Net profits, shown on returns filed pursuant to the
ordinance, must be reconciled with the income reported
to the federal Internal Revenue Service.
b. GROSS RECEIPTS:
.1 Gross receipts shall
include, but not be limited to, income in the form of
commissions, fees, rentals from real and tangible
personal property, and other compensation for work or
services performed or rendered as well as income from
sales of stock in trade.
.2 From gross receipts
there shall be deducted allowable expenses to arrive at
the net profit subject to tax.
c. EXPENSES
.1 In determining taxable
business income, the deductible expenses shall be of the
same nature, extent and amount as allowed by the
Internal Revenue Service for federal income tax
purposes.
.2 All ordinary and
necessary expenses of doing business, including
reasonable compensation paid employees, shall be allowed
but no deduction may be claimed for salary or withdrawal
of a proprietor or of the partners, members, or other
owners of an unincorporated business or enterprise.
.01 If not claimed as
part of the cost of goods sold or elsewhere in the
return filed, there may be claimed and allowed a
reasonable deduction for depreciation, depletion,
obsolescence, losses resulting from theft or casualty,
not compensated for by insurance or otherwise of
property used in the trade or business, but the amount
may not exceed that recognized for the purpose of the
federal income tax.

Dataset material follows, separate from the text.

DFT results

monoclinic MgGe2HgTe4 in P2/m, #10 (at the lattice parameters of MgSn2HgTe4) was studied in rVV10, where its theoretical band gap equals 0.00 eV. monoclinic lead oxide (Pb2O3) in P2_1/c, #14 (+3% strain along [100], no Poisson relaxation) was studied in DFT (PBEsol), where its theoretical band gap equals 1.06 eV. orthorhombic CdSiPBi in I2_12_12_1, #24 (uniaxial strain ε = +1.2% along [010]) was studied in CAM-B3LYP, where its theoretical band gap equals 2.60 eV. Mo in Im-3m (+1.5% uniaxial strain along [001]) was studied in DFT (LDA), where its theoretical band gap equals 0.00 eV. Measurements on unstrained Mo (Im-3m) find a band gap of 0 eV (a metal, no gap). Within DFT (LDA), Mo3W2Al in P4/mmm is found to have a theoretical band gap of 0.00 eV. trigonal rubidium silver lead fluoride (RbAgPbF6) in P312, #149 was studied in DD-r²SCANH+SOC, where its theoretical band gap equals 6.18 eV. monoclinic Rb2Zn2OSe2 in C2/m, #12 was studied in HISS, where its theoretical band gap equals 3.49 eV. Within hybrid DFT (HSE06), tetragonal NbAl intermetallic in P4/nmm, #129 is found to have a theoretical band gap of 0.00 eV. Within DFT (r2SCAN), monoclinic indium gold iodide (InAuI2) in C2/m, #12 (+1% strain along [100], no Poisson relaxation) is found to have a theoretical band gap of 0.66 eV. Within DFT (r2SCAN), rhombohedral TaHfCN in R3m, #160 is found to have a theoretical band gap of 0.00 eV. Within M11, orthorhombic Cs2Au2Se3S in Amm2, #38 is found to have a theoretical band gap of 5.81 eV. Within HISS+SOC, SrLa2S2F4 in I4/mmm (-1% biaxial strain in the (001) plane) is found to have a theoretical band gap of 2.99 eV.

DFT results

According to MS2, cubic Nb2Cd3P4 (P-43m) has an electronic density of states near the Fermi level (within about 0.2 eV) of 0.639 states/eV per atom.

Provided, however, that loss on the
sale, exchange or other disposition of depreciable
property or real estate used in the taxpayer's business
shall not be allowed as a deductible expense.
.02 Current amortization
of emergency facilities under the provisions of the
Internal Revenue Code, if recognized as such for federal
income tax purposes, may be included as an expense
deduction hereunder.
.03 Where depreciable
property is voluntarily destroyed only the cost of such
demolition and the undepreciated balance thereof will be
allowed as an expense in the year of such demolition, to
the extent allowable for federal income tax purposes.
.04 Bad debts in a
reasonable amount may be allowed in the year ascertained
worthless and charged off, or at the discretion of the
Administrator (if the reserve method is used), a
reasonable addition to the reserve may be claimed, but
in no event shall the amount exceed the amount allowable
for federal income tax purposes.
.05 Only taxes directly
connected with the business may be claimed as a
deduction. If, for any reason, the income from property
is not subject to the tax, then taxes on and other
expenses of said property are not deductible. In any
event, the following taxes are not deductible from
income; (1) the tax under the ordinance; (2) federal or
other taxes based upon income; (3) gifts, estate or
inheritance taxes; and (4) taxes for local benefits or
improvements to property which tend to appreciate the
value thereof.
.06 In general,
non-taxable income and expenses incurred in connection
therewith are not to be considered in determining net
profits. Income from intangibles, by way of dividends,
interest and the like, shall not be included if such
income is subject to taxation under the intangible
personal property laws of the State of Ohio or is
specifically exempt from taxation under said law.
.07 If the taxpayer
reports income that is non-taxable under the ordinance
and such amounts are deducted in order to reconcile to
the City of Piqua return with the taxpayer's federal
income tax return, expenses attributable to this
non-taxable income shall not be allowed. The taxpayer
may submit to the Administrator satisfactory evidence of
the actual amount of expense attributable to the
non-taxable income. In the absence of records showing
the actual expenses attributable to such non-taxable
income, and upon approval of the Administrator, such
amount shall be deemed to equal five percent (5%) of
such non-taxable income.
.08 Capital gains and
losses, as defined by the IRS for federal tax purposes,
from sale, exchange or other disposition of property
shall not be taken into consideration in arriving at net
profits earned. Any amount received on a sale or other
disposition of tangible personal property used in
business, in excess of book value, shall be treated as
taxable income under the ordinance to the extent of
depreciation allowed or allowable after January 1, 1967.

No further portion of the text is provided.